§ **Task to complete**
Exactly the lines from the opening of the records through the line containing "Ge₅C₇ & Cm &" should be copied, with both included.

[Data items]

First-principles data

Crystal & Symmetry & Case & Method & Remark & Result & lab value \\
\hline
CrSO6 & P4/mmm & - & hybrid DFT (HSE06) & - & calculated Eg 0.0 eV & - \\
Ir₃Co₄Ni & P4mm & - & DFT-PBEsol & - & theoretical density 15.30 g/cm3; average nearest-neighbor distance 2.511 Å; lattice constant a 2.607 Å; c 13.91 Å; mean bond length between the Ni site and its 12 nearest neighbours 2.592 Å & - \\
LiNbO₂ (lithium niobite) & P6₃/mmc & ε = -3.6% along [112̄0], all other strain components zero & DFT-PBEsol & - & hole eff. mass (directional harmonic avg.) 0.700 m₀; E_strain 19.07 meV per atom; uniaxial stress σ (positive in tension) -18.09 GPa & - \\
Ge₅C₇ & Cm & -2.4% equibiaxial strain in (001) & DFT-PBEsol & doubtful: the cell isn't fully relaxed & volume 11 Å³/atom & - \\
Cu₂MnSbS₄ & Fmm2 & uud state & BEEF-vdW & doubtful & ΔE vs. the calculation with initially parallel spins 62.94 meV per Mn atom & - \\
Y2AgZn4Ga3 & P-4m2 & - & DFT (LDA) & - & volume 17 Å³/atom & - \\
Cu7Sn3 & C2/m & - & hybrid DFT (HSE06) & - & density of electronic states g(E) within roughly 0.2 eV on either side of the Fermi level 0.237 states/eV per atom & - \\
Hf₆HgBi₂ & P6̄2m & - & hybrid DFT (HSE06) & - & volume 23 Å³/atom & - \\
GaAl₂P₃ & Cc & +1% [100] uniaxial strain & GFN1-xTB (tight binding) & - & volume 22 Å³/atom & - \\
Ca2PtNi3 & R-3m & - & DFT (r2SCAN) & - & volume 16 Å³/atom & - \\
HfZr₂S₅Te & P1 & P1 ordering, 56% unlike pairs & rev-vdW-DF2 & - & volume 24 Å³/atom & - \\
ScInSe₂ & P3̄m1 & in the unit cell of ScInTe₂ & DFT (r2SCAN) & - & calculated Eg 0.4 eV & - \\
B1 lead selenide & - & at 2 GPa & WC & - & volume 27 Å³/atom & PbSe (Fm-3m) at ambient pressure: volume 28.67 Å³/atom (298 K, diffraction) \\
BaSrPb₂Zn₂N₄ & Amm2 & - & DFT-PBEsol & - & lowest zone-center optical phonon frequency (negative if imaginary) -177.3 cm⁻¹ & - \\
TiHfSn₂S₈ & P2/m & - & r²SCAN+D3(BJ) & - & mean bond length between the Hf site and its 6 nearest neighbours 2.544 Å & - \\
Cs₂MoI₃Br₃ & P3̄m1 & - & DFT (r2SCAN) & - & density of electronic states g(E) within roughly 0.4 eV on either side of the Fermi level 0.483 states/eV per atom; near-EF spin polarization 76.34 %; largest local spin magnetic moment μ_spin 1.895 Bohr magnetons & - \\
PdNi₃Sn₃ & Cm & - & PET-OMat-S (machine-learned potential) & - & volume 17 Å³/atom & - \\
NaScTe₂ & R3̄m & - & LAK & - & volume 30 Å³/atom & - \\
Au₅Al & P4/mmm & +1.6% equibiaxial strain in (001), other strain components zero & hybrid DFT (HSE06) & doubtful: it relaxed to a cell whose proportions differ from the given one's by over 8% & density of electronic states g(E) within roughly 0.2 eV on either side of the Fermi level 0.241 states/eV per atom; E_strain 7.283 meV per atom; mean in-plane stress σ∥ (positive = tensile) 4.183 GPa & - \\
Sr₄Ru₂CoNiSi₄ & P1 & - & r²SCAN+rVV10 & - & volume 24 Å³/atom & - \\
Cr3Si-type Mo₃Pt & - & +2% equibiaxial strain in (001) & AM05 & - & density of electronic states g(E) within roughly 0.2 eV on either side of the Fermi level 1.091 states/eV per atom & - \\
SOCl2 & P21/c & at 1 GPa & r²SCAN+D3(BJ) & doubtful & average electron effective mass 2.52 m₀ & - \\
C₆H₈O₄ & P1 & at 1 GPa & DFT (r2SCAN) & - & hole eff. mass (directional harmonic avg.) 4.304 m₀ & - \\
Zr₂TaTe₆ & C2/m & - & r²SCAN+rVV10 & - & density of electronic states g(E) within roughly 0.2 eV on either side of the Fermi level 0.432 states/eV per atom & - \\
Mo₂NbW₅ & Cmmm & - & DFT (r2SCAN) & - & volume 16 Å³/atom & - \\
In₄BAs₄Sb & R3m & - & DFT (r2SCAN) & - & theoretical density 5.500 g/cm3; average nearest-neighbor distance 2.534 Å; lattice constant a 4.224 Å; c 52.27 Å; mean bond length between the In site and its 4 nearest neighbours 2.641 Å & - \\
Mg₂HfGa & P4/mmm & - & DFT (LDA) & doubtful: it includes the strain energy of another functional's geometry & E_f -0.2 eV/atom & - \\
AlPSe & P2₁/m & - & rev-vdW-DF2 & - & E_f -0.5 eV/atom & - \\
SrCu₂SiTe₄ & I222 & - & MS2 & doubtful: it includes the strain energy of another functional's geometry & E_f -0.4 eV/atom & - \\
K₂AuCuTe₂ & C2/m & - & DFT-PBEsol & - & lowest zone-center optical phonon frequency (negative if imaginary) 12.50 cm⁻¹ & - \\
B₂PAs & I4̄2d & - & DD-RSH-CAM & - & calculated Eg 1.9 eV & - \\
PdPtB & Pmn2₁ & - & hybrid DFT (HSE06) & - & calculated Eg 0.0 eV & - \\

§ **Your response**
First-principles data

Crystal & Symmetry & Case & Method & Remark & Result & lab value \\
\hline
CrSO6 & P4/mmm & - & hybrid DFT (HSE06) & - & calculated Eg 0.0 eV & - \\
Ir₃Co₄Ni & P4mm & - & DFT-PBEsol & - & theoretical density 15.30 g/cm3; average nearest-neighbor distance 2.511 Å; lattice constant a 2.607 Å; c 13.91 Å; mean bond length between the Ni site and its 12 nearest neighbours 2.592 Å & - \\
LiNbO₂ (lithium niobite) & P6₃/mmc & ε = -3.6% along [112̄0], all other strain components zero & DFT-PBEsol & - & hole eff. mass (directional harmonic avg.) 0.700 m₀; E_strain 19.07 meV per atom; uniaxial stress σ (positive in tension) -18.09 GPa & - \\
Ge₅C₇ & Cm & -2.4% equibiaxial strain in (001) & DFT-PBEsol & doubtful: the cell isn't fully relaxed & volume 11 Å³/atom & - \\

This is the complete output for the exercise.